By 2017, the global surfing market is expected to be a $13.2 billion industry. Within the market, women are one of the primary consumers. Ladies apparel is a major revenue generator. Ironically, while women may drive the market, there is a glass wave that they are trying to catch.
The glass wave women are paddling for is the same gap they are trying to close in other industries such as politics, business, and education. There is a disparity in the number of women in the top leadership spots. In the United States, 3% of CEOs are women. In government, the country ranks 71st in female legislative representation behind Bangladesh and Sudan. Similar disparities are found in the professional surfing tours.
The women’s tour features 17 women who compete in seven events compared to the men’s tour that features 34 surfers competing in ten events. The men have more events and they also earn more prize money. There are seven male surfers with career earnings of over a million dollars in prize money. Layne Beachley is the female with the highest career earnings, winning just over $650,000. The next highest female earner after her won almost $200,000 less over their career. The disparity in pay stems from women having fewer events and the difference in the payouts for men and women. The male winner gets about $100,000 an event compared to the female winner who earns about $40,000.
Tour winnings is only one aspect. Another is endorsements. Men are more likely to be featured in advertisements, meaning another paycheck. Women surfers are less likely to be used by companies to endorse products. Companies tend to use models meaning the model is handsomely compensated, not the female surfers.
The professional tour and endorsements are both a small sliver in the gender gap. Surf movies depict men riding huge waves or traveling the world as soul surfers. Women may get a small part in some of these movies, but they are rarely featured as the rugged surfer-explorer. There are a few movies about women surfers, but they often lack the same sense of adventure. Women are more often featured surfing their local break. If they travel, they go to a well-known surf spot.
The impact is seen at local surf spots. Yes women and girls surf. However, in a line-up of 20, there are usually only one or two women. Chasing this glass wave and closing the gap has some unique challenges. As more women surf, there may be a sense that through natural progression the landscape of surfing will change. However, a close examination of the business and political systems in the United States reveals change in an already established system is difficult. The surf industry is a well-oiled, established machine. In order to catch the glass wave, women need to take an active role.
Female surfers should start by recognizing that surfing has the same barriers that other industries have already identified. People have an unconscious bias about who can be a surfer. Women more often than men may need to balance family, work and surf; and women tend to struggle with confidence.

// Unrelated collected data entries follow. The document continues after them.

m-HfO$_2$, Mo in an interstitial position, total magnetization (μB): 0 for q = +6, 1 for q = +5
functional: DFT (r2SCAN)
remark: an unsure charge correction; one charge would lose its carrier to a band
ΔQ in the one-dimensional configuration coordinate diagram (+6/+5): 2.03 amu^½ Å
max. atomic displacement, +6/+5: 0.10 Å

beta-Si$_3$N$_4$, Cd at the Si position, total magnetization (μB): 1 for q = +1, 2 for q = 0
functional: HISS
remark: the spin is unsure
ΔQ in the one-dimensional configuration coordinate diagram (+1/0): 4.46 amu^½ Å
max. atomic displacement, +1/0: 0.79 Å

4H-SiC (P63mc), F on C's site next to a vacancy of Si, on the hexagonal site of Si and the quasi-cubic site of C, net spin 1 μB at charge -2 and 0 μB at charge -3, in a metastable form at charge -3
functional: DFT (r2SCAN)
ΔQ in the one-dimensional configuration coordinate diagram (-2/-3): 0.86 amu^½ Å
max. atomic displacement, -2/-3: 0.09 Å

alpha-Al$_2$O$_3$, Ir in an interstitial position, total magnetization (μB): 1 for q = +2, 0 for q = +1
functional: DD-r²SCAN
ΔQ in the one-dimensional configuration coordinate diagram (+2/+1): 4.67 amu^½ Å
max. atomic displacement, +2/+1: 0.29 Å

C (Fd$\bar{3}$m), F on a lattice site, total magnetization (μB): 1 for q = 0, 2 for q = -1
functional: HISS
remark: may be a broken-symmetry spin state
ΔQ in the one-dimensional configuration coordinate diagram (0/-1): 0.46 amu^½ Å
max. atomic displacement, 0/-1: 0.07 Å

InGaZnO4 (P2/m), Os on Ga's site, with its cations ordered, net spin 2 μB at charge +1 and 3 μB at charge 0
functional: DFT (r2SCAN)
remark: one charge would lose its carrier to a band
ΔQ in the one-dimensional configuration coordinate diagram (+1/0): 3.16 amu^½ Å
max. atomic displacement, +1/0: 0.18 Å

quartz (SiO$_2$) (P3$_2$21), N in an interstitial position, total magnetization (μB): 1 for q = 0, 0 for q = -1
functional: HISS
ΔQ in the one-dimensional configuration coordinate diagram (0/-1): 6.75 amu^½ Å
max. atomic displacement, 0/-1: 0.48 Å

Si, Nb in an interstitial position, total magnetization (μB): 3 for q = +2, 2 for q = +1
functional: HISS
ΔQ in the one-dimensional configuration coordinate diagram (+2/+1): 0.91 amu^½ Å
max. atomic displacement, +2/+1: 0.06 Å

monoclinic ZrO$_2$ (P2$_1$/c), Ge at the Zr position, total magnetization (μB): 1 for q = -1, 0 for q = -2
functional: hybrid DFT (HSE06)
remark: one charge is never the lowest (negative U)
ΔQ in the one-dimensional configuration coordinate diagram (-1/-2): 1.86 amu^½ Å
max. atomic displacement, -1/-2: 0.15 Å

interstitial O near the interface of amorphous HfO2 on amorphous InGaZn4O7, 3.1 Å into the amorphous InGaZn4O7 from interface 1, bonded to 1 Ga + 1 In + 2 Zn at charge 0, bonded to 1 Ga + 1 In + 2 Zn at charge -2
functional: hybrid DFT (HSE06)
remark: one site in one model; the glass itself may hold the carrier; includes a wider rearrangement of the stack; this method missed its lab check; includes rebonding
ΔQ = (Σ m$_i$ ΔR_i²)^½ between charge states 0 and -2: 9.3 amu^½ Å

gallium nitride (GaN), Ga vacancy defect neighboring H in an interstitial position, total magnetization (μB): 2 for q = 0, 1 for q = -1
functional: DD-r²SCAN
remark: the spin is unsure
ΔQ in the one-dimensional configuration coordinate diagram (0/-1): 1.83 amu^½ Å
max. atomic displacement, 0/-1: 0.15 Å

wurtzite AlN (P63mc), Be on Al's site next to a vacancy of Al, net spin 0 μB at charge -2 and 1 μB at charge -3
functional: hybrid DFT (HSE06)
remark: the spin is unsure; may be a broken-symmetry spin state; the pair isn't bound at some charges
ΔQ in the one-dimensional configuration coordinate diagram (-2/-3): 1.31 amu^½ Å
max. atomic displacement, -2/-3: 0.14 Å

H_i point defect near the interface of a-Al$_2$O$_3$ on a-SiO$_2$, 4.9 Å from interface 2 in a-Al$_2$O$_3$, bonded to 1 O for q = +1 and to 2 Al for q = -1
functional: hybrid DFT (HSE06)
remark: one site in one model; includes a wider rearrangement of the stack; not converged with the cell's size; this method missed its lab check; includes rebonding
ΔQ = (Σ m$_i$ ΔR_i²)^½ between charge states +1 and -1: 20.6 amu^½ Å

Ge, Ga-vacancy complex, total magnetization (μB): 1 for q = -2, 0 for q = -3
functional: DD-r²SCAN
remark: depends on the cell's size
ΔQ in the one-dimensional configuration coordinate diagram (-2/-3): 1.93 amu^½ Å
max. atomic displacement, -2/-3: 0.09 Å

zincblende Si$_{0.5}$Ge$_{0.5}$, Si interstitial, ordered compound, not a random alloy, M$_{tot}$(q = +2) = 0 μB, M$_{tot}$(q = +1) = 1 μB
functional: DFT (r2SCAN)
remark: it has rearranged away from the named sites; one charge is never the lowest (negative U)
ΔQ in the one-dimensional configuration coordinate diagram (+2/+1): 7.33 amu^½ Å
max. atomic displacement, +2/+1: 0.67 Å

C-for-Si substitution in the near-interface region of SiO$_2$ on polar-oriented 4H-SiC, 0.8 Å into the 4H-SiC from interface 1, the Si face, (0001), of 4H-SiC against SiO2, at a site bonded to 3 C + 1 O
functional: hybrid DFT (HSE06)
remark: one site in one model; includes a wider rearrangement of the stack; this method missed its lab check; includes rebonding
ΔQ = (Σ m$_i$ ΔR_i²)^½ between charge states +2 and 0: 15.2 amu^½ Å

interstitial H near the interface of SiO2 on Si(110), 0.2 Å into the Si from interface 1, bonded to 1 Si at charge +1, bonded to 1 Si at charge -1
functional: hybrid DFT (HSE06)
remark: one site in one model; its depth differs with its charge; this method missed its lab check; includes rebonding
ΔQ = (Σ m$_i$ ΔR_i²)^½ between charge states +1 and -1: 11.0 amu^½ Å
Computed values

| Crystal | Symmetry | System | Functional | Calculated electronic band gap [eV] | observed |
|---|---|---|---|---|---|
| Cl2 F1 Rb1 | P4/mmm | +1% strain along [100], no Poisson relaxation | BEEF-vdW | 2.44 | - |
| Ge1 Ir1 | P63/mmc | - | HISS | 0.00 | Ge1 Ir1 (Pnma): band gap = 0 eV (a metal, no gap) |
| Hg1 Mn1 S2 | P3m1 | in the unit cell of CdHgS2 | LDA | 0.00 | - |
| Hg1 Mg1 P4 Sn2 | I-4 | - | HSEsol | 1.36 | - |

Computed values

Calculations on CuHoSi (space group No. 194) with HSE (remark: 4f levels left out) yield a calculated band gap of 0.00 eV.
Calculations on CrPd5S (space group P4/mmm) with r²SCAN yield a mean Bader basin volume (Cr) of 11.0 Å³, a mean Bader basin volume (Pd) of 16.3 Å³ and a mean Bader basin volume (S) of 13.8 Å³.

Computed values

Q: What does rev-vdW-DF2//r²SCAN+rVV10 give for the reaction Si-H* + PH3 → Si-PH2* + H2 on H/Si(100)-(2×1) at one H per dimer atom (surface cell area 1.18 nm²) (remark: r2SCAN+rVV10 missed its lab check on barriers)?
A: The Ea from the adsorbed state is 2.05 eV and the saddle-point energy relative to the isolated reactants is 1.84 eV.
rVV10 run on ordered Ti2Mo0.5W0.5SeTe5 in Cm, -1% uniaxial deformation along [010] finished: volume = 26.7 Å^3/atom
Q: What does DFT-PBE give for Ge2Si [P-3m1]?
A: The atomic volume is 22.7 Å^3/atom.

Q: What does RPBE give for Pt2Si3 [#194] (+2.4% biaxial strain in the (0001) plane)?
A: The atomic volume is 17.0 Å^3/atom.

Task: estimate the GFN1-xTB (tight binding) result for Ga5InN6 [#8] (+0.5% biaxial strain in the (001) plane).
Answer: atomic volume 13.7 Å^3/atom

Task: estimate the PBE+D3 result for GaP.
Answer: atomic volume 20.8 Å^3/atom
Experiment gives GaP (F-43m) a volume of 20.24 Å³/atom (diffraction).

PBEsol gives the (11-20) surface plane of rhombohedral AlGa<sub>3</sub>As<sub>3</sub>Sb (space group R3m) (6.1 Å film) (remark: doubtful: the gap is so narrow that the bands may be crossed or inverted) a computed smallest valence-to-conduction band gap at the same k-point of 0.267 eV. LDA predicts that the (311) surface plane of cubic CaF<sub>2</sub> (space group Fm-3m) (8.2 Å film) has a computed smallest valence-to-conduction band gap at the same k-point of 5.598 eV. In the lab, bulk CaF2 (Fm-3m) shows a smallest direct gap of 12.1 eV (far-UV reflectance).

DFT results

formula; symmetry; functional; result
V5Mo; Cmmm; r2SCAN; "avg. Bader charge (V) 0.20 e; avg. Bader charge (Mo) -0.98 e"
Ni₂TiZr; Amm2; r2SCAN; "avg. Bader charge (Zr) 1.44 e; avg. Bader charge (Ti) 1.34 e; avg. Bader charge (Ni) -1.39 e"
AgBa₆Se₂I₃; C2/m; r²SCAN+rVV10; "avg. Bader charge (Ag) -1.84 e; avg. Bader charge (Ba) 1.27 e; avg. Bader charge (Se) -1.53 e; avg. Bader charge (I) -0.92 e"
NaK₂SbCl₆; P2₁/c; r²SCAN+rVV10; "avg. Bader charge (K) 0.87 e; avg. Bader charge (Na) 0.88 e; avg. Bader charge (Sb) 1.71 e; avg. Bader charge (Cl) -0.72 e"
MoTiGe₄; Cmmm; r2SCAN; "avg. Bader charge (Ti) 1.29 e; avg. Bader charge (Mo) 0.36 e; avg. Bader charge (Ge) -0.41 e"
TlCl4; C2/m; r²SCAN+rVV10; "avg. Bader charge (Tl) 1.39 e; avg. Bader charge (Cl) -0.35 e"
ScHgTlCl₆; P3̄1c; r²SCAN+rVV10; "avg. Bader charge (Tl) 0.80 e; avg. Bader charge (Hg) 0.98 e; avg. Bader charge (Sc) 2.03 e; avg. Bader charge (Cl) -0.63 e"
O'3-sodium nickel oxide; C2/m; r²SCAN+U; "avg. Bader charge (Na) 0.86 e; avg. Bader charge (Ni) 1.43 e; avg. Bader charge (O) -1.14 e"
SrNiS2; P4/nmm; r2SCAN; "avg. Bader charge (Sr) 1.56 e; avg. Bader charge (Ni) 0.58 e; avg. Bader charge (S) -1.07 e"
Sn₄Zn₃PdBa₂; P4̄m2; r2SCAN; "avg. Bader charge (Ba) 1.25 e; avg. Bader charge (Pd) -0.75 e; avg. Bader charge (Zn) -0.13 e; avg. Bader charge (Sn) -0.34 e"
AgMgBa; Pnma; r2SCAN; "avg. Bader charge (Ba) 1.09 e; avg. Bader charge (Mg) 0.88 e; avg. Bader charge (Ag) -1.98 e"
Au₃Tm₃Sb₄; I4̄3d; r2SCAN; "avg. Bader charge (Tm) 1.74 e; avg. Bader charge (Au) -1.22 e; avg. Bader charge (Sb) -0.39 e"
Na5Cu3HAs4O16; P-1; r²SCAN+U; "avg. Bader charge (Na) 0.89 e; avg. Bader charge (Cu) 1.28 e; avg. Bader charge (H) 0.66 e; avg. Bader charge (As) 2.80 e; avg. Bader charge (O) -1.26 e"
calcium metaborate-I; -; r2SCAN; "avg. Bader charge (Ca) 1.66 e; avg. Bader charge (B) 2.42 e; avg. Bader charge (O) -1.63 e"
FeTeCl₇; P1; r²SCAN+U+rVV10; "avg. Bader charge (Fe) 1.61 e; avg. Bader charge (Te) 1.88 e; avg. Bader charge (Cl) -0.50 e"
LiSr2TcN4; P21/m; r2SCAN; "avg. Bader charge (Li) 0.88 e; avg. Bader charge (Sr) 1.52 e; avg. Bader charge (Tc) 1.90 e; avg. Bader charge (N) -1.46 e"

Fortunately, these barriers can be overcome. One way is to establish female role models in the surf community. Though it is difficult to recreate the archetype of a Kelly Slater, role models can be found in local communities. Women around the country have formed surf clubs. These clubs are a way for women to network and find other surfers they can identify with. Within these clubs, women find surfing role models. When women and girls have role models to identify with, it helps them to eliminate the unconscious bias that exists about what a surfer is supposed to look like. Women will see other women surfing. Women will see other women balancing surf, family, and work. Women will be able to identify with their stories and struggles of what it is like to build the confidence to paddle out into an all-male line-up.
Confidence is a necessary tool for a surfer, yet women who are skilled surfers may be more likely to struggle with confidence.
A company in England ran a focus group asking women at all levels in the company why they didn’t put themselves forward for senior roles. The response: women said they weren’t encouraged to apply and in many cases they lacked the confidence to try.
The same holds true for women in the water. Some women are afraid to paddle for waves. Even though they may have the skill level to catch and surf the wave, they may defer going for a wave because they lack the confidence. Having role models, seeing other women surfing, and giving each other support is a way to build confidence.
As more women surf, the sport and the industry will evolve. If women sit and wait for someone else to make the changes, they may be waiting a while. Imagine what surfing would be like if Greg Noll never paddled for that wave at Makaha. The same is true for women. Surfers like Lakey Peterson, Sally Fitzgibbons, and Stephanie Gilmore have the potential to push the sport into a new direction. With a few strong paddles from some strong female surfers, women might be able to ride the glass wave.